Ms Hinchliffe said it is clear that the biggest threat to the fossil fuel industry was when young activists began working as citizens of a broader community and not as individuals.
“Through years and years of playing by the rules and writing letters, and attending protests on the weekend and doing all these sorts of things, they didn't feel threatened. But as soon as we came together, they realised that they were really seriously in trouble,” she said.
“We only need three and a half per cent of the population to stand up and continue fighting in protest to almost certainly succeed. And that's what we've seen throughout history, through studies of protests over the past 100 years. Once you have three and a half per cent of the population actively participating in this democratic action, without fail, you see transformative change in society.”
Read more: On Forgiveness: UNSW's 2021 Gandhi Oration
Mr Garrett also called for a broad citizens’ movement, in the Gandhian tradition, to chart a new and equitable clean energy course.
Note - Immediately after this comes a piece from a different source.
Calculated properties

LaMnSbO (P4/nmm, tetragonal) was studied in r2SCAN meta-GGA, where its V/N equals 21.7 Å^3/atom. Ba3In2P4 (C2/c, monoclinic) was studied in derived from AMSET without the carriers' screening of phonons (r2SCAN's bands fitted to HSE06's, with spin-orbit coupling), and from the phonons' Boltzmann equation (r2SCAN+rVV10), where its peak n-type ZT at 600 K with the lattice thermal conductivity scaled from 300 K equals 0.488. La3Mn4Sn4 (Immm, orthorhombic) was studied in r2SCAN+DMFT at 600 K with a fixed double counting, where its relative change in resistivity for a tenfold reduction in the assumed scattering rate equals 5 %, its DMFT power factor in the paramagnetic state at 600 K equals 0.9 μW/(cm K²) and its κ_e(600 K) from paramagnetic DMFT equals 4.7 W/(m K). CaPtSb (Pnma, orthorhombic) was studied in r2SCAN meta-GGA, where its net magnetization equals 0.00 μB/atom. bismuth orthoborate (P2_1/c, monoclinic) was studied in r2SCAN with the gap of HSE06, with independent particles, where its n_max at 532 nm equals 2.13. SrZn2Sb2 (P-3m1, trigonal) was studied in DFT (PBEsol), where its V/N equals 26.4 Å^3/atom. Experiment gives it a volume of 27.06 Å³/atom (diffraction). In2SnSe (I-42d, tetragonal) (start: HSE06) was studied in G₀W₀@HSE06, where its smallest direct quasiparticle gap from G0W0 on top of HSE06 equals 0.12 eV and its minimum direct gap minus fundamental gap (G0W0 on HSE06) equals 0.00 eV. Within Meep, on r2SCAN, SrTl2 (P6_3/mmc, hexagonal) is found to have an ER of the wire-grid polarizer (WGP) at 365 nm of 21.6 dB and a transmittance of the wire-grid polariser at a wavelength of 365 nm of 66 %. Within strained cells' levels (r2SCAN, without spin-orbit coupling), YSc2N3 (P-3m1, trigonal) is found to have an electron deformation potential of 4.9 eV. Cd2SiO5 (Imm2, orthorhombic) (temperature: 300) was studied in Boltzmann equation in the hybrid HSE06, where its direction-averaged lattice thermal conductivity κ_lat at room temperature from the HSE06 phonon BTE equals 2.65 W/(m K), its phonon thermal conductivity κ_ph in the direction where it is lowest, from the Boltzmann equation with HSE06 at room temperature equals 2.45 W/(m K), its max-to-min anisotropy ratio of the phonon thermal conductivity at room temperature from HSE06 BTE calculations equals 1.13, its average phonon linewidth-to-frequency ratio at room temperature from the Boltzmann transport equation with HSE06 equals 3.75 % and its off-diagonal fraction κ_OD/κ_L at room temperature from phonon Boltzmann transport at the HSE06 level equals 7.84 %. Within r2SCAN meta-GGA, Fe5GaGe2 (Cmcm) (remark: the magnetic order is undecided) is found to have a net magnetization of 0.99 μB/atom. Y2Ge (P-62m, hexagonal) was studied in r2SCAN, for the best-conducting or the mean polarisation (remark: above a zero of ε1 at 0.78 eV that is too damped to count), where its first plasmon energy E_p (best-conducting or mean polarisation) equals 14.18 eV. Heusler ScPd2In (Fm-3m) was studied in r2SCAN meta-GGA, where its r2SCAN electron-phonon resistivity at room temperature in the lowest-resistivity direction, including any SOC correction equals 16.74 μΩ·cm. Within r2SCAN meta-GGA, Zn3Al2S6 (C2, monoclinic) is found to have a bulk elastic modulus of 61 GPa. Within AMSET (on r2SCAN's bands), TlIn3S5 (C2/m) is found to have a photodiode electron mobility μ_n of 11.0 cm²/Vs and a hole drift mobility in the photodiode of 4.6 cm²/Vs. the Mg2TeO5(001) surface (Cmcm, orthorhombic) was studied in r2SCAN meta-GGA, where its surface energy equals 0.86 J m⁻². Within Boltzmann equation in r2SCAN+rVV10, Ba2MnTe3 (Pnma, orthorhombic) is found to have a wave-like tunneling fraction of the lattice thermal conductivity at room temperature from the Boltzmann transport equation with r2SCAN of 9.96 % and a r2SCAN BTE mode-averaged phonon linewidth normalized by frequency at room temperature of 1.42 %. NdPd4As2 (P42/mnm) was studied in r2SCAN meta-GGA, where its bulk elastic modulus equals 141 GPa. The (001) surface of Pd7InGa2 (I4/mmm) was studied in r2SCAN+rVV10, where its surface energy equals 1.72 J m⁻². Within r2SCAN+rVV10, Cs2Zn3SnP4 (Cm) is found to have a lattice thermal conductivity κ_a at room temperature from r2SCAN BTE calculations of 1.30 W/(m K), a b-axis κ_l at room temperature obtained by solving the BTE with the r²SCAN functional of 2.81 W/(m K), a κ_ph ∥ c (300 K, BTE, r2SCAN) of 2.05 W/(m K), a κ-weighted median phonon MFP (r2SCAN, BTE, 300 K) of 26.0 nm, a Tr(κ_L)/3 of the isotopically pure material at room temperature (BTE, r2SCAN functional) of 2.03 W/(m K) and a Γ_4ph/Γ_total of heat-carrying phonons at room temperature (r2SCAN, BTE) of 16.0 %. LiYPtSn (F-43m, cubic) (element: Sn) was studied in r2SCAN+rVV10, where its range of ¹¹⁹Sn Mössbauer isomer shifts across sites equals 0.00 mm/s and its ¹¹⁹Sn QS equals 0.00 mm/s. Hg4SeS3 (P3_221, trigonal) was studied in r2SCAN+rVV10, where its crystallographic density D_x equals 8.30 g/cc, its signed distance to the hull of all other phases (positive above) equals 5 meV per atom and its cohesive energy per atom equals 2.10 eV atom⁻¹. Li2Tl2GeTe4 (Ibam, orthorhombic) was studied in HSE06 hybrid DFT, where its calculated band gap equals 0.94 eV. Within r2SCAN+rVV10, the Ta2NiSe7(40-1) surface (C2/m, monoclinic) (treated as non-magnetic) is found to have a surface energy of 0.30 J m⁻².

compound  symmetry  theory  remark  enthalpy of mixing ΔH$_{mix}$ from the P4/nmm end members BaSrHfTiO$_{6}$ and BaSrNbTiO$_{6}$ [meV/atom]
Ba2Sr2HfNbTi2O12  #115  r2SCAN  doubtful: the cell and its end members may not have kept one structure  1.711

He said there are few examples, short of war, where dramatic economic or social political transformation has occurred in Australia without mass civil disobedience. He identified the conscription debates of the early 1900s, the anti-Vietnam War campaign of the late 60s and early 70s and the mainly successful campaign to end logging of native forests in the late 70s and early 80s as some examples.
“In crucial times, students and the young with energy and imagination do play a really important role and lead the way like the School Strikes have, at times of great historical import. And believe me, this is one of those times. Instead of disinterest and despair, we can be active in our own spheres, in our own circumstances, with our own ideas and actions. There's always a place for you, if you want to do something.”
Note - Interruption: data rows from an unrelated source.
DFT results

Ga3AlPSb3 (Cm), -2% biaxial strain in the (010) plane by r²SCAN+D4 -> mean atomic volume 25.6 A^3/atom
GeSb2Se4 (R-3m) by rVV10 -> mean atomic volume 26.9 A^3/atom
D019 WCo3, -1% uniaxial strain along [0001] by PET-OMat-S (machine-learned potential) -> mean atomic volume 11.5 A^3/atom [measured: unstrained WCo3 (P63/mmc): volume = 11.69 Å³/atom (diffraction)]
Mg2Ir3Zn3 (Amm2) by PET-MAD-S 1.6 (machine-learned potential) -> mean atomic volume 14.8 A^3/atom
HfZr2GeC4 (P3m1) by PET-OMAD-S (machine-learned potential) -> mean atomic volume 15.0 A^3/atom
Ca6Pb2NF (Fm-3m) by mBEEF -> mean atomic volume 24.6 A^3/atom
InGa2Sb2As (Imm2) by PBEsol -> mean atomic volume 28.4 A^3/atom
In3GaAl3Sb7 (R3m) by PET-MAD-S 1.6 (machine-learned potential) -> mean atomic volume 31.7 A^3/atom
Zr3Ag (Pm-3n) by r2SCAN -> mean atomic volume 21.4 A^3/atom [measured: Zr3Ag (P4/mmm): volume = 20.78 Å³/atom (diffraction)]
YMgRh2Ge2 (P-3m1) by BEEF-vdW -> mean atomic volume 17.8 A^3/atom
NiCuZnAl (P4mm) by PET-OMat-S (machine-learned potential) -> mean atomic volume 12.5 A^3/atom
MgB2GeN4 (I-42m) by CHGNet 0.3.0 (machine-learned potential) -> mean atomic volume 8.6 A^3/atom
CaCuO2 (P4/mmm), +0.8% biaxial strain in the (110) plane by PBEsol -> mean atomic volume 11.6 A^3/atom
NiAs-type CrSe (P63/mmc) by BEEF-vdW (remark: not the ground state) -> mean atomic volume 19.9 A^3/atom [measured: volume = 17.97 Å³/atom (diffraction)]
gray tin (tin) by MS1 -> mean atomic volume 35.2 A^3/atom [measured: volume = 34.19 Å³/atom (diffraction)]
Cs5CuSbAs (R3m) by LDA -> mean atomic volume 37.4 A^3/atom
MgHfPd2 (Fm-3m), +3% biaxial strain in the (111) plane by PBEsol -> mean atomic volume 17.3 A^3/atom
CsO2Cl (Cmcm) by PBEsol -> mean atomic volume 22.8 A^3/atom
Hf2MoPd (Fm-3m) by PBEsol -> mean atomic volume 17.4 A^3/atom
Y2PdCd (P4/mmm) by LDA -> mean atomic volume 22.0 A^3/atom
alpha-NaFeO2-type SrHfN2 by LDA -> mean atomic volume 13.7 A^3/atom
YIn2BiSeS3 (Pm) by r²SCAN+rVV10 -> mean atomic volume 26.6 A^3/atom
ZnGa2STe2Se (P1) by MS-B86bl -> mean atomic volume 27.5 A^3/atom
CdZn3Se2Te2 (R3m), +2.25% uniaxial strain along [11-20] by PBEsol -> mean atomic volume 26.7 A^3/atom
MgPb4Se5 (Immm) by r2SCAN -> mean atomic volume 27.8 A^3/atom
strontium diazenide (C2/c) by HSEsol -> mean atomic volume 14.7 A^3/atom
SnPb5C4Ge2 (P1) by PET-MAD-S 1.6 (machine-learned potential) -> mean atomic volume 22.0 A^3/atom
Ga3AlAs2Sb2 (P3m1), -3% biaxial strain in the (11-20) plane by PBEsol -> mean atomic volume 24.6 A^3/atom
RhPt3B4 (C222) by PBEsol (remark: doubtful: it relaxed to a cell whose proportions differ from the given one's by over 8%) -> mean atomic volume 13.4 A^3/atom
Y2NiCu (Amm2) by HSE06 -> mean atomic volume 21.0 A^3/atom
ordered Sn0.5Ge0.5 (C2/m) by PET-OMat-S (machine-learned potential) -> mean atomic volume 23.8 A^3/atom
Cu2Al3GaO8 (R-3m) by MACE-MPA-0 (machine-learned potential) -> mean atomic volume 10.0 A^3/atom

Calculated properties

Sn2SeTe (space group R-3m), +1.5% uniaxial strain along [1-100] by PBE → average transverse strain -0.450 %
TiNbRu2 (space group P4/mmm), -2.25% uniaxial strain along [110] by PBEsol → average transverse strain 0.826 %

Simulation summary

[r2SCAN] Sc6AgIn5 in P2/m: EFG tensor eigenvalue Vzz for Ag = 1.58 ×10²¹ V/m², asymmetry parameter η of the Ag EFG tensor = 0.23
[r2SCAN] Ac3CuAl2O9 in P-3m1: magnetic moment = 0.00 Bohr magnetons per atom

At the transition-state theory on rev-vdW-DF2//r2SCAN+rVV10 level, the reaction PH3(g) → PH2* + H* (dissociative adsorption) at two bonded surface atoms (bare Si and bare Si) on otherwise H-passivated Si(110) surface (slab model with a 1.25 nm² lateral cell) (remark: r2SCAN+rVV10 missed its lab check on barriers) shows a log10 of the rate constant in s⁻¹ from the adsorbed state at 800 °C of 10.5 and a log10 of the rate constant in s⁻¹ from the adsorbed state at 1000 °C of 10.9.
At the transition-state theory on ωB97M-V//r2SCAN+rVV10 level, the reaction O-SiH3* + H2O2 → O-SiH2(OH)* + H2O (oxidant's insertion; following O-H* + SiH3(NiPr2) → O-SiH3* + HNiPr2; the grafted Si is bonded to one O of the surface) on SiO$_{2}$(101) surface (α-cristobalite) bearing 4.9 OH/nm² as single silanols (slab model with a 1.63 nm² lateral cell) (remark: not checked against measurements) shows a decadic logarithm of the kinetic constant in 1/s for an intermediate crossing the barrier at 300 °C of -1.6 and a decadic logarithm of the kinetic constant in 1/s for an intermediate crossing the barrier at 400 °C of 0.3.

Reaffirming Ms Hinchliffe’s point, Mr Garret pointed out that a clean energy future is not the citizens’ sole responsibility.
When humans of all ages, backgrounds and beliefs deploy their inherent skills and capacities, they organise and literally can create a better, safer world. – Peter Garrett
“Above all, it is governments and those that hold financial power, and those that should hold financial power to account, that can and must implement the change. And it is governments above all, that must take responsibility at a time of genuine crisis,” Mr Garrett said.
“Gandhi's example reinforces the fact that once you've made a decision to be an active citizen, then hope arises, energy is created and campaigns can succeed. When humans of all ages, backgrounds and beliefs deploy their inherent skills and capacities, they organise and literally can create a better, safer world. This is what citizens in the climate age must and will do. And I wish everyone well in that crucial and urgent endeavour.”